I’ve nitpicked my way to the best moment in his swing. That beautiful moment of NASCAR bat speed that occurs when Baez launches:

Watch how early the bat blurs. Baez generates that bat speed early and unleashes onto the ball at the point of contact. He does a solid job getting the bat on the same plane as the ball. Check out how his upper and lower body are working together. The relationship between his back knee and elbow is rock-solid.

As his back elbow begins to turn, his hips have already started their rotation. This hip action leads to the back knee being pulled forward without the foot having to rise up on a toe. Too many hitters get on their back toe early and lose the strength their legs could be creating. The hips should fire the leg, which should fire the foot.

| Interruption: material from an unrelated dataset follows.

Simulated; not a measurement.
{"formula": "CaTaO2N", "space_group": "Pmc2_1", "property": "piezoelectric response", "method": {"name": "r²SCAN, from the Berry phases and stresses of strained cells, the Born charges and the vibrations at Γ, at 0 K", "program": "dft", "known_error": "In our tests of r²SCAN on three crystals like wurtzite, d₃₃ was 2 to 20% from the measured one, and a soft crystal's coefficients, or those whose electrons' and atoms' parts largely cancel, can be much further off."}, "notes": ["The coefficients are the independent ones of one domain, in Voigt's notation, with x along a and y in the plane of a and b. e is for a held strain, and d for a free crystal. Both change sign in the inverted crystal.", "The values leave out spin–orbit coupling.", "The remaining notes are on the crystal's structure and ground state.", "The gap in r²SCAN is typically 20 to 30% too narrow, by our tests."], "caution": "The crystal's structure or ground state is in some doubt; see the notes after the results.", "values": {"largest_longitudinal_e_C_per_m2": 5.67, "largest_longitudinal_d_pC_per_N": 20.3, "largest_shear_d_pC_per_N": 28.3, "size_of_hydrostatic_d_pC_per_N": 22.6, "largest_longitudinal_g_mV_m_per_N": 29.8, "largest_thickness_coupling_k2_percent": 14.3, "largest_shear_thickness_coupling_k2_percent": 14.3, "largest_clamped_film_e31f_C_per_m2": 2.58, "largest_harvesting_figure_GPa": 7.8, "e_C_per_m2": {"e15": 0.86, "e24": 2.35, "e31": 0.51, "e32": 4.27, "e33": 5.65}, "d_pC_per_N": {"d15": 7.4, "d24": 28.3, "d31": -5.7, "d32": 10.7, "d33": 17.5}, "elastic_constants_GPa": {"C11": 380, "C12": 97.6, "C13": 92.8, "C22": 304, "C23": 89.2, "C33": 298, "C44": 82.8, "C55": 116, "C66": 104}}, "structure": {"cell": {"a": 7.788, "b": 5.559, "c": 5.667}, "sites": [["Ca", "2a", 0, 0.2352, 0], ["Ca", "2b", 0.5, 0.2565, 0.0825], ["Ta", "4c", 0.2543, 0.2645, 0.5469], ["O", "2a", 0, 0.329, 0.5475], ["O", "2b", 0.5, 0.1531, 0.5026], ["O", "4c", 0.2034, 0.0378, 0.2348], ["N", "4c", 0.2953, 0.4643, 0.8154]], "relaxed_in": "r²SCAN", "starting_structure": "a calculated one from the Materials Project"}, "ground_state": {"method": "r²SCAN", "program": "dft", "energy_above_hull_meV_per_atom": 1, "magnetic_order": "none"}, "notes_on_the_results": {"notes": ["The longitudinal e is largest in size along (x, y, z) = (0.00, 0.31, 0.95), at +5.67 C/m². Of that, −0.06 comes from the electrons with the atoms held, and +5.73 from the atoms' shifts.", "A plate's most nearly longitudinal thickness vibration has a coupling k² of up to 14.3%, with the plate's normal along (x, y, z) = (0.00, 0.62, 0.78). Along it, the static permittivity with the cell held is 71.7, and the stiffness against stretching is 278 GPa. A shear thickness vibration's k² is up to 14.3%, with the normal along b. Its motion is along (x, y, z) = (0.00, 0.00, 1.00), with an e of 2.35 C/m² in size and a stiffness at zero field of 82.8 GPa. The static permittivity along that normal is 45.1.", "In a film that its substrate holds in the plane, the transverse coefficient e₃₁,f, which is the charge on its faces for a stretch in the plane, is up to 2.58 C/m² in size, with the film's normal along c. With that normal, e₃₁,f is +2.58 C/m² for a stretch along (x, y, z) = (0.00, 1.00, 0.00), against −1.25 for one across that. Of the +2.58, +0.10 comes from the electrons with the atoms held, and +2.48 from the atoms' shifts, to which the vibration at 180 cm⁻¹ (38% Ca, 23% O, 23% Ta and 16% N, by kinetic energy) gives +1.83. The harvesting figure e₃₁,f²/ε is up to 7.8 GPa, with the normal along (x, y, z) = (0.48, 0.00, 0.88), where e₃₁,f is 2.49 C/m² in size and the film's relative permittivity is 90.0.", "In size, the largest longitudinal d is 20.3 pC/N, along (x, y, z) = (0.00, 0.63, 0.78). The largest voltage coefficient g of a plate with electrodes on its faces, which is d over the free crystal's permittivity, both along its normal, is 29.8 mV m/N, along (x, y, z) = (0.00, 0.80, 0.59). The largest shear coefficient of any cut is 28.3 pC/N in size, with the field along b, and the shear in a plane that contains the field. The hydrostatic coefficient, which is the polarisation that an equal pressure on all sides gives, is 22.6 pC/N in size. For a field along the polar axis, in whichever sense gives the larger result, the least of the three principal strain coefficients is −5.7 pC/N.", "The remaining notes are on the crystal's structure and ground state.", "Learned potentials relaxed some other structures of this formula and put them higher, and DFT didn't calculate them, so one may still be lower."]}, "run_times": {"this_property": ["r²SCAN DFPT Γ-point phonons, permittivity and Born charges with their ground state (20 atoms, 72 k-points, further k-points of its own for the field's response): 88 s on 16 vCPUs (Intel Xeon).", "r²SCAN single point with Berry-phase polarisation, 7 runs (20 atoms, 100 k-points): 26 to 45 s each on 4 vCPUs, summing to 3.9 min.", "Together these used 39 vCPU-minutes."]}}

Baez's back elbow and back knee are driving forward while his hands are flattening out to the baseball. When he makes the contact he’s in a great spot and the extension he gets after contact is fantastic. While his swing may look out of control, it’s not: In any out-of-control swing, Baez's head would be whipping around with the rest of his body, but it stays on the same level.

Baez is going to be a special hitter. The bat speed, ability to control said bat speed, and hand-eye coordination are off the charts. He’s done the hard work and built up his swing. Of course, it will be up to his ability to make small adjustments in his mechanics and approach that will determine whether or not he reaches his ceiling.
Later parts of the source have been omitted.